How can a creature as tiny as a bee, whose brain is proportionally smaller than that of a bird, manage to control its flight and avoid obstacles both in flight and on the ground? We now know that bee sensory-motor performance depends on a nervous system consisting of a hundred thousand to a million neurons. As the insect flies, an image of its environment moves from the front to the back of its visual field, creating an optic flow, which is defined as the angular speed of environmental contrasts passing though its visual field. By definition, these optic flows depend on the relationship between speed and distance from the nearest surfaces.
The researchers already developed a honeybee flight simulation model, called ALIS, last year. ALIS can reproduce insect trajectories primarily using computer-processed visual data (the objects that are present and their movements).

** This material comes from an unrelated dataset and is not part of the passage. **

Estimates for ideal, clean interfaces

According to ML-r2SCAN+rVV10, the Gd2BiO2(001) [I4/mmm]/YZn(100) [Pm-3m] interface has an ideal work of separation of 2.71 J m⁻².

These biorobotics specialists then built a flight chamber, with a complex geometric shape, that foraging bees slowly learned to cross to reach a reward of sugar water. This flight chamber had several constrictions where the floor and ceiling, or the side walls, converged. The researchers observed that a bee’s speed decreased in proportion to the narrowest point of passage in the flight chamber, whether the constriction was horizontal or vertical. In other words, a bee slows its flight speed as an obstacle gets closer. Its speed depends on the size of the visual field and, therefore, on the closeness of the obstacle. This behaviour was well predicted by the ALIS model simulation: the trajectories of bees flying in the flight chamber corresponded perfectly to the trajectories predicted by virtual insect modeling.

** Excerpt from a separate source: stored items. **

These calculated values have been blurred a little, so none is exact.

Approximate r2SCAN segregation energy from bulk In0.5Al0.5As for S in place of As or P at the interface of In0.5Al0.5As on InP(001) (0.72×10¹⁴ per cm²): -0.12 eV.
The approximate r2SCAN data give the segregation energy from bulk AlN for substitutional S on the N site at the AlN/GaN(0001) interface (2D concentration of 2.85×10¹⁴ atoms per cm²) as about -0.67 eV.
Applied to substitutional Tl on Ge or Si sites at the Si0.5Ge0.5/Si(001) interface (2D concentration of 0.84×10¹⁴ atoms per cm²) (remark: the alloy is an ordered stand-in), approximate r2SCAN gives the ΔE_seg (bulk Si → interface) as -0.1 eV.
Approximate HSE06 puts the segregation energy from bulk AlN for interstitial F at the AlN/GaN(0001) interface (2D concentration of 2.85×10¹⁴ atoms per cm²) at about 0.32 eV.
Approximate r2SCAN | substitutional O on the N site at the In0.25Ga0.75N/GaN(0001) interface (2D concentration of 2.85×10¹⁴ atoms per cm²) | segregation energy from bulk GaN | -0.51 eV
The short answer is that the approximate r2SCAN segregation energy from bulk Si0.75Ge0.25 for Sb in place of Ge or Si at the interface of Si0.75Ge0.25 on Si(001) (0.84×10¹⁴ per cm²) (remark: the alloy is an ordered stand-in) is about 0.02 eV.
Going by approximate r2SCAN, the segregation energy from bulk In0.25Ga0.75N for the Cd-for-Ga or Cd-for-In substitution at the heterointerface of In0.25Ga0.75N on (0001)-oriented GaN (2D concentration of 2.85×10¹⁴ atoms per cm²) (remark: a nearly equal site gives another shift) should be about 0.1 eV.
What does approximate HSE06 give for the ΔE_seg (bulk Ge → interface) of interstitial fluorine at the interface of germanium grown on (111)-oriented silicon (2D concentration of 1.95×10¹⁴ atoms per cm²) (remark: another sort of site lies lower)? 0.0 eV.
Method: approximate r2SCAN; property: segregation energy from bulk GaN; structure: interstitial Cl at the AlN/GaN(0001) interface (2D concentration of 2.85×10¹⁴ atoms per cm²); value: -0.19 eV.
Here the ΔE_seg (bulk Ge → interface) for substitutional Sn on Ge or Si sites at the Ge/Si(111) interface (2D concentration of 1.95×10¹⁴ atoms per cm²) is given by approximate HSE06 as -0.12 eV.
Estimates for ideal, clean interfaces

Crystal & Theory & Remark & Separation work [J/m2] \\
\hline
Au(100)/TaAs(101) & estimated r²SCAN+rVV10 & - & 2.46 \\
ScSe(100)/Ta₂Se(001) & estimated r²SCAN+rVV10 & - & 0.46 \\
TaRu(101)/PtS₂(0001) & estimated r²SCAN+rVV10 & this method failed a lab check: work of separation & 2.25 \\
Cd(0001)/ScB₂(112̄0) & estimated r²SCAN+rVV10 & - & 1.83 \\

The scientists point to the existence of controllers that maintain the optical flows, i.e., visually-perceived speed/distance, at constant values. Thus, if the insect is flying in an environment that is becoming increasingly crowded, this “cruise control” forces it to reduce its speed in order to maintain constant speed/distance. An “optic flow regulator” model makes it possible to understand how a bee is able to fly without ever needing to measure its speed or its position from the walls and how it can do without traditional aerospace sensors, like Doppler radars, that give speed in relation to the ground. These ultra-precise sensors have the disadvantage of being bulky, expensive and power consuming. The present research illustrates the dual challenge of biorobotics, both in fundamental and applied research. These findings could have aerospace applications, such as during the crucial phases when aircraft fly in confined environments.